The Utes' 40-7 victory Saturday was a slow-motion train-wreck for the beleaguered Cowboys, who committed five turnovers and gave up 20 points off turnovers and a blocked punt.
"Their offense scored, their defense scored and their special teams scored," said Wyoming coach Joe Glenn. "Other than that, it was a great day."
The Cowboys, hoping to avenge last year's 50-0 loss, which included a third-quarter onside kick by the Utes, never gave themselves a chance in the rematch.
Utah's Sean Smith scored on a 25-yard interception return that made it 7-0 less than four minutes into the game, and Louie Sakoda's punting kept the Cowboys pinned against their own goal line throughout the first quarter.
"I am so sick of starting at the 8 and the 10 and the 6 and the minus-20 and the minus-10," Glenn said. ". . . It was a horrible wind day and that's when a guy like Louie Sakoda really helps. And their kickoff guy, they used the wind in the first quarter and really kept us deep in our own territory. Then, in the second quarter . . ."
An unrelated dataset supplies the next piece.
We ran PET-MAD-S 1.6 (machine-learned potential) on Al1 Ge1 (Cm, #8) and found that its energy of formation is 0.06 eV/atom.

Laughing, Glenn continued: "Then, in the second quarter, we get the wind and the wind quit blowing for about a half-hour. So the football gods aren't happy right now, either."
Utah owned a 13-0 lead in the second quarter when Aiona Key blocked a Cowboy punt and returned the loose ball 6 yards for the game's decisive touchdown.
"Their kid made a great play," Glenn said. "We have not had a punt blocked all year. We've worked hard on it and done a good job on it. The punt was off in 2.4 [seconds], which is good. The guy just made a heckuva good play coming right up the middle."
Wyoming played four quarterbacks in the game, a "carousel" that Glenn calls "crazy."
"We just can't keep turning the ball over," he said. "Karsten [Sween], I thought, was in a place where he could get beyond the turnovers. . . . But you can't beat yourselves. Teams are good enough without us trying to help them out. You play a good team like Utah and help them out, you are going to lose, 40-7."
Sween, a junior who is now 1-2 as a starter against Utah, seemed as baffled as his coach over another mistake-filled performance.
"I'm trying to make plays," he said. ". . . I just tried to play lights-out today and make things happen. I don't know what else to do. I don't have an answer. . . . I told the guys today, 'I'm going to play as hard as I can for you. I'm sorry about the turnovers, but I'm playing as hard as I can.' I can't apologize for that."
Wyoming, which had scored only three points in its first three conference games, snapped a Mountain West scoreless streak that reached an almost unbelievable 203 minutes when Greg Bolling caught an 18-yard touchdown pass with 7:47 left.
It was little consolation for the turnover-plagued Cowboys, who have lost eight of their last nine against Utah.
"It seems like 'Groundhog Day,' the movie," defensive tackle Mitch Unrein said. "The same thing keeps happening over and over."